Utilizing considerably more overall speed than in past seasons, the Tigers overcame a weak pass rush by keeping Williams in check and creating a pair of key turnovers.
In all, Missouri kept its opponent to fewer than 350 yards of total offense. The Tigers did that only three times all last season (Southeast Missouri St., Buffalo, Colorado).
Special teams did its part as well. While return and kickoff units were nothing spectacular, new place kicker Grant Ressel was a perfect 3-for-3 on field goals and handled extra points with no trouble.

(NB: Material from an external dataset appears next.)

When Cd$_{3}$ZnTe$_{4}$ [#8] is calculated with PBEsol, the conduction-band effective mass is 0.06 m₀. When germanium(II) selenide (GeSe) [#186] is calculated with LDA, the ΔE relative to the B1 phase is 181.0 meV atom⁻¹. We ran r2SCAN+D3(BJ) on WMo$_{3}$S$_{6}$Se$_{2}$ [#6] (-0.5% uniaxial strain along [010]) and found that its m$_{h}$* (harmonic average over directions) is 0.766 m₀, its ΔE vs. the undeformed cell is 0.348 meV atom⁻¹ and its uniaxial stress (tension positive) is -1.081 GPa. We ran PBE on an atomically thin sheet of molybdenum(IV) sulfide (MoS$_{2}$) (+3% biaxial strain in its plane) and found that its conduction band minimum below the vacuum level is 4.74 eV.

For all the star-power, talent, and experience the 2008 Missouri team had, it seldom managed to play with equal conviction on both sides of the ball.
In the first game of the season, the newest band of Tigers did just that.
And the end result was a 37-6 pasting of a quality team from a BCS conference.
It's all but a forgone conclusion that Pinkel will expend his fair share of energy this week keeping his team's emotions at an even keel. Of course, one win does not a season make, nor will every game transpire as smoothly as did Saturday's victory.
It's true that Williams didn't have his best game for Illinois, and not having to deal with all-world receiver Arrelious Benn didn't hurt either. Plus, the three games that precede the conference schedule comprise anything but a cakewalk.
Nonetheless, the importance of this win to begin the season cannot be understated. These Tigers will receiver their lumps in 2009, but now they have the confidence that is so crucial to the success of a young team.
And that may prove to be just as important as blowing out a Big Ten team by 31 points at a neutral site. Or, in other words, winning a game that solid pregame reasoning implied they had no business winning--let alone by more than four touchdowns.